*What is expected*:
Copy out the first line of the listing and every line after it, exactly, until you have copied the line containing "Calculations on a Zn–Zn".

*Input data*:
At the PBE+D3(BJ) level, GaIn4Sb2P3 (Cm) (remark: doubtful: it includes the strain energy of another functional's geometry) shows an energy of mixing from In4GaP5 and In4GaSb5 in the Imm2 structure of 43.44 meV/atom.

DFT results

Calculations on the P21/c monoclinic phase of Hf0.5Zr0.5O2 with Ce dopants occupying 12.5% of cation sites (on a (001) polar-phase template at +2% epitaxial strain, in its own energetically favored orientation, one Hf14Zr14Ce4O64 quasirandom configuration) with r2SCAN+rVV10 yield an O effective coordination number of 3.4 and a mean bond length around O of 2.151 angstrom.
Calculations on a Zn–Zn defect pair (Zn_Si–Zn_Si) in diamond cubic elemental silicon (Fd-3m) (charge 0, spin 1, about D3d symmetry, nucleus: Si with 4 Si at 2.36 Å, 2.36 Å from the atom with the most spin, mean of 6 alike) with HSE (remark: the ground state is unsure; probably depends on the cell's size; the isotropic part lacks core polarization) yield an isotropic part of the ²⁹Si hyperfine tensor of 0.86 MHz and a ²⁹Si dipolar hyperfine coupling T (A∥ = a_iso + 2T) of -0.63 MHz.
With LAK, we obtain for AlB2-type magnesium diboride (P6/mmm) (remark: not checked against measurements) a ballistic conductance per unit area across the (0001) plane of 0.691 ×10¹⁵ S/m², a ballistic conductance per unit area across the (10-10) plane of 0.823 ×10¹⁵ S/m², a ballistic conductance per unit area across the (11-20) plane of 0.825 ×10¹⁵ S/m², a ballistic conductance per unit area across the (10-11) plane of 0.794 ×10¹⁵ S/m² and an average Sharvin conductance per unit area over all plane orientations of 0.797 ×10¹⁵ S/m².
Calculations on an intralayer Ni interstitial in free-standing monolayer GaSe with r2SCAN+rVV10 (remark: not checked against measurements) yield a binding energy of the free neutral atom to the sheet (positive if bound) of 3.94 eV.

Computed values

DFT (PBEsol) predicts that Co2Al [P-3m1] has a heat of formation of -0.33 eV/atom. As measured, SiC (phase not stated) has a formation enthalpy of -65.3 kJ/mol (298 K, marked uncertain). DFT (r2SCAN) gives SiC [#8] a heat of formation of -0.06 eV/atom. PET-OMat-S (machine-learned potential) predicts that MoSbBr [P-6m2] (remark: doubtful: it includes the strain energy of another functional's geometry) has a heat of formation of 0.13 eV/atom. DFT (LDA) predicts that ZrGe2SiO8 [#12] has a heat of formation of -2.64 eV/atom.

Computed values

* Ru3Ir [Pmm2], +0.75% biaxial strain in the (010) plane: rev-vdW-DF2 density of states N(E) averaged over approximately E_F ± 0.2 eV 0.812 states/eV per atom, average band velocity magnitude at E_F 5.816 10⁵ m/s
* wurtzite InP: PET-MAD-S 1.6 (machine-learned potential) atomic volume 26 A^3/atom [experiment: InP (F-43m): volume = 25.41 Å³/atom (diffraction)]
* HfSiC2 [P3m1], -1% biaxial strain parallel to (11-20): PBE (remark: doubtful) ε_∞ (isotropic average) 13.38, mean long-wavelength refractive index 3.658
* SnGe3SSe3 [R3m]: PBEsol (remark: doubtful: it includes the strain energy of another functional's geometry) formation energy from the elements -0.3 eV atom⁻¹
* CdZn2Te3 [C2221]: rev-vdW-DF2 (remark: doubtful: it includes the strain energy of another functional's geometry) formation energy from the elements -0.4 eV atom⁻¹
* ZrRuP [Pnma], +1% uniaxial strain along [001]: PET-MAD-S 1.6 (machine-learned potential) atomic volume 15 A^3/atom
* Fe6CoPdNi2 [P4mm], uniaxial strain ε = +1.5% along [100]: PBEsol density of states N(E) averaged over approximately E_F ± 0.2 eV 0.966 states/eV per atom, spin polarisation of the electronic states near the Fermi level -49.96 %, largest local magnetic moment (spin contribution) 2.785 Bohr magnetons, energy relative to the unstrained structure 0.938 meV/atom, uniaxial stress (tension positive) 1.219 GPa
* GaAl2N3 [Cm]: PBE calculated density 4.168 g cm⁻³, ⟨d_NN⟩ 1.911 angstrom, length of lattice vector a 11.57 angstrom, b-axis length 3.158 angstrom, c 7.475 angstrom, ∠(a, c) of the conventional cell 104.8 degrees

*The completed task*:
At the PBE+D3(BJ) level, GaIn4Sb2P3 (Cm) (remark: doubtful: it includes the strain energy of another functional's geometry) shows an energy of mixing from In4GaP5 and In4GaSb5 in the Imm2 structure of 43.44 meV/atom.

DFT results

Calculations on the P21/c monoclinic phase of Hf0.5Zr0.5O2 with Ce dopants occupying 12.5% of cation sites (on a (001) polar-phase template at +2% epitaxial strain, in its own energetically favored orientation, one Hf14Zr14Ce4O64 quasirandom configuration) with r2SCAN+rVV10 yield an O effective coordination number of 3.4 and a mean bond length around O of 2.151 angstrom.
Calculations on a Zn–Zn defect pair (Zn_Si–Zn_Si) in diamond cubic elemental silicon (Fd-3m) (charge 0, spin 1, about D3d symmetry, nucleus: Si with 4 Si at 2.36 Å, 2.36 Å from the atom with the most spin, mean of 6 alike) with HSE (remark: the ground state is unsure; probably depends on the cell's size; the isotropic part lacks core polarization) yield an isotropic part of the ²⁹Si hyperfine tensor of 0.86 MHz and a ²⁹Si dipolar hyperfine coupling T (A∥ = a_iso + 2T) of -0.63 MHz.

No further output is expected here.